Summary:

Shareholders vote overwhelmingly to change the company’s classified board status, which features various members serving staggered terms of differing lengths, into a standard structure in which members come up for vote every year. While non-binding, the vote could leave Netflix more open to takeover.

Netflix

Netflix shareholders voted overwhelmingly last week to change the way the company’s board is structured, potentially leaving the company more vulnerable to takeover.

In a filing to the Securities and Exchange Commission dated June 1, shareholders voted 26.8 million in favor vs. nearly 9 million opposed to change the board from what is known as a classified structure.

A classified board means that board members serve unequal, overlapping terms as opposed to having all members come up for re-election at the same time each year.

While non-binding, the strength of the vote will put pressure on Netflix’s board to adopt the measure. With Netflix founder and CEO having stated his preference to keep Netflix independent, the company had urged shareholders for a no vote.

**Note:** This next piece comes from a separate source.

than the final charge's relaxation energy. Light's energies are vertical ones, between the level and that band's edge. They're given where they lie in the gap and both charges keep the carrier on the defect, and don't show that it glows. A width is at half height, for a Gaussian. A cross-section is for direct capture by many phonons alone, into one final structure, and is the coefficient over √(3kT/m), with the density-of-states mass. It leaves out capture through excited or hydrogen-like states, other vibrations, Auger capture and light, so a real one can be far larger. The carrier is taken to be in its band, though many oxides trap holes by themselves. A host's atom between the sites, with an empty site beside it, has sometimes just swung aside by about 1 Å, with its bonds whole. A small v is a vacancy.", "notes_with_values_in_HSE06_unless_they_name_another_method": ["Some of these results are doubtful; see the notes after them."], "band_gap_eV": {"HSE06": 3.02, "DD-r²SCAN": 4.08, "HISS": 4.04, "r²SCAN": 1.79}, "level_above_valence_band_eV": {"HSE06": 1.45, "DD-r²SCAN": 2.13, "HISS": 2.03, "r²SCAN": 0.63}, "distance_between_the_minima_u½Å": {"HSE06": 2.96, "DD-r²SCAN": 3.07, "HISS": 3.17, "r²SCAN": 1.37}, "longest_move_of_an_atom_Å": {"HSE06": 0.18, "DD-r²SCAN": 0.19, "HISS": 0.2, "r²SCAN": 0.08}, "part_of_each_relaxation_energy_from_ions_beyond_the_cell_eV": 0.26, "states": [{"charge": -2, "net_spin_μB": 2, "structure_in_HSE06": "One Li lies on a 5-fold site of Zn, with 5 O at 1.98 to 2.22 Å. A 6-fold site of In is empty, 3.71 Å from the Li.", "relaxation_is_a_rough_one_from_an_extended_curve_in": "HSE06 and r²SCAN", "relaxation_energy_eV": {"HSE06": 1.02, "DD-r²SCAN": 1.17, "HISS": 1.27, "r²SCAN": 0.36}, "phonon_energy_meV": {"HSE06": 27, "DD-r²SCAN": 28, "HISS": 28, "r²SCAN": 21}, "Huang_Rhys_factor": {"HSE06": 32.0, "DD-r²SCAN": 37.0, "HISS": 40.0, "r²SCAN": 8.1}}, {"charge": -3, "net_spin_μB": 1, "structure_in_HSE06": "One Li lies on a 5-fold site of Zn, with 5 O at 1.98 to 2.21 Å. A 6-fold site of In is empty, 3.71 Å from the Li.", "relaxation_energy_eV": {"HSE06": 1.22, "DD-r²SCAN": 1.3, "HISS": 1.38, "r²SCAN": 0.51}, "phonon_energy_meV": {"HSE06": 32, "DD-r²SCAN": 33, "HISS": 33, "r²SCAN": 34}, "Huang_Rhys_factor": {"HSE06": 33.0, "DD-r²SCAN": 36.0, "HISS": 38.0, "r²SCAN": 11.0}}], "electron_capture": {"reaction": "Li_Zn–v_In(-2) + e⁻ → Li_Zn–v_In(-3)", "centre": "repulsive", "energy_released_eV": {"HSE06": 1.57, "DD-r²SCAN": 1.95, "HISS": 2.01, "r²SCAN": 1.16}, "barrier_rests_on_an_extended_curve_in": "HSE06 and r²SCAN", "barrier_on_the_curves_eV": {"HSE06": 0.02, "DD-r²SCAN": 0.08, "HISS": 0.07, "r²SCAN": 0.16}, "Marcus's_barrier_eV": {"HSE06": 0.04, "DD-r²SCAN": 0.1, "HISS": 0.09, "r²SCAN": 0.31}, "emitted_light_eV": {"HSE06": 0.35, "DD-r²SCAN": 0.65, "HISS": 0.63, "r²SCAN": 0.65}, "its_width_at_0_K_eV": {"DD-r²SCAN": 0.52, "r²SCAN": 0.41}, "absorbed_light_that_frees_the_carrier_eV": {"DD-r²SCAN": 3.13, "HISS": 3.28}, "doubts_on_the_cross_section": "In HSE06 the curves cross close to the minimum at which the coupling was taken, where a coupling that is linear in the move vanishes, so the cross-section may be off tenfold or more, mostly by being too small.", "direct_multiphonon_cross_section_at_300_K_cm²": {"HSE06": 2.4e-19, "DD-r²SCAN": 1.1e-19, "HISS": 1.3e-19, "r²SCAN": 2.8e-20}, "its_range_among_the_hybrids_in_decades": 0.3, "in_HSE06": {"coupling_eV_per_u½Å": 0.029, "coupling_taken_at": "Li_Zn–v_In(-2)", "Sommerfeld_factor_at_300_K": 0.0024, "coefficient_at_300_K_cm³_per_s": 5.5e-12, "cross_section_cm²": {"150 K": 2.7e-20, "450 K": 6.2e-19}, "its_activation_energy_near_300_K_eV": 0.07}}, "hole_capture": {"reaction": "Li_Zn–v_In(-3) + h⁺ → Li_Zn–v_In(-2)", "centre": "attractive", "energy_released_eV": {"HSE06": 1.45, "DD-r²SCAN": 2.13, "HISS": 2.03, "r²SCAN": 0.63}, "barrier_rests_on_an_extended_curve_in": "HSE06, DD-r²SCAN, HISS and r²SCAN", "barrier_on_the_curves_eV": {"HSE06": 0.06, "DD-r²SCAN": 0.25, "HISS": 0.14, "r²SCAN": 0.06}, "Marcus's_barrier_eV": {"HSE06": 0.02, "DD-r²SCAN": 0.16, "HISS": 0.09, "r²SCAN": 0.02}, "emitted_light_eV": {"DD-r²SCAN": 0.96, "HISS": 0.76}, "its_width_at_0_K_eV": {"DD-r²SCAN": 0.48, "HISS": 0.5}, "absorbed_light_that_frees_the_carrier_eV": {"HSE06": 2.67, "DD-r²SCAN": 3.43, "HISS": 3.41, "r²SCAN": 1.14}, "doubts_on_the_cross_section": "A value over 2.1e-14 cm² passes what s-wave scattering allows at 300 K, so it only shows that the capture is very fast.", "direct_multiphonon_cross_section_at_300_K_cm²": {"HSE06": 7e-14, "DD-r²SCAN": 6.2e-16, "HISS": 8.7e-15, "r²SCAN": 2.8e-14}, "its_range_among_the_hybrids_in_decades": 2.1, "in_HSE06": {"coupling_eV_per_u½Å": 0.013, "coupling_taken_at": "Li_Zn–v_In(-2)", "Sommerfeld_factor_at_300_K": 53.0, "coefficient_at_300_K_cm³_per_s": 5.7e-07, "cross_section_cm²": {"150 K": 9.6e-14, "450 K": 6.1e-14}, "its_activation_energy_near_300_K_eV": -0.01}}, "agreement_between_methods": {"the_level_lies": {"in the gap's lower half": "HSE06 and r²SCAN", "in the gap's upper half": "DD-r²SCAN and HISS"}, "the_lower_barrier_on_the_curves_is": {"neither, within 0.05 eV or both too high": "HSE06", "the electron's": "DD-r²SCAN and HISS", "the hole's": "r²SCAN"}, "the_electron's_capture_is": {"inverted": "HSE06, DD-r²SCAN, HISS and r²SCAN"}, "the_hole's_capture_is": {"inverted": "HSE06, DD-r²SCAN, HISS and r²SCAN"}, "range_of_λ_among_the_hybrids_as_percent_of_its_mean": 17}, "atoms_in_HSE06": {"orbital_that_takes_the_carrier": "By Löwdin's projections at x = 0.5 and one k-point, which can make like atoms differ, it has 80% on O6 (mostly p), and 2% on the half of the atoms that is furthest from the defect.", "bonds_and_near_distances_that_change_most_Å_from_-2_to_-3": ["Zn1–O12 2.202 → 2.395", "In1–O6 2.229 → 2.055", "In2–O6 2.229 → 2.056", "Zn1–O6 2.020 → 1.885",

Netflix shareholders also voted yes on a measure to make the convening of special shareholder meetings easier to conduct — Netflix asked shareholders to shoot that measure down, too, but it passed with a vote of 19.1 million to 16.7 million.

Also, shareholders voted overwhelmingly — 31.4 million to 4.5 million — to re-elect Richard Barton to the board. The founder of real-estate site Zillow has been a Netflix director since 2002.

The fact that shareholders voted for change probably isn’t surprising, given the huge swings Netflix’s stock price has endured in the last 11 months.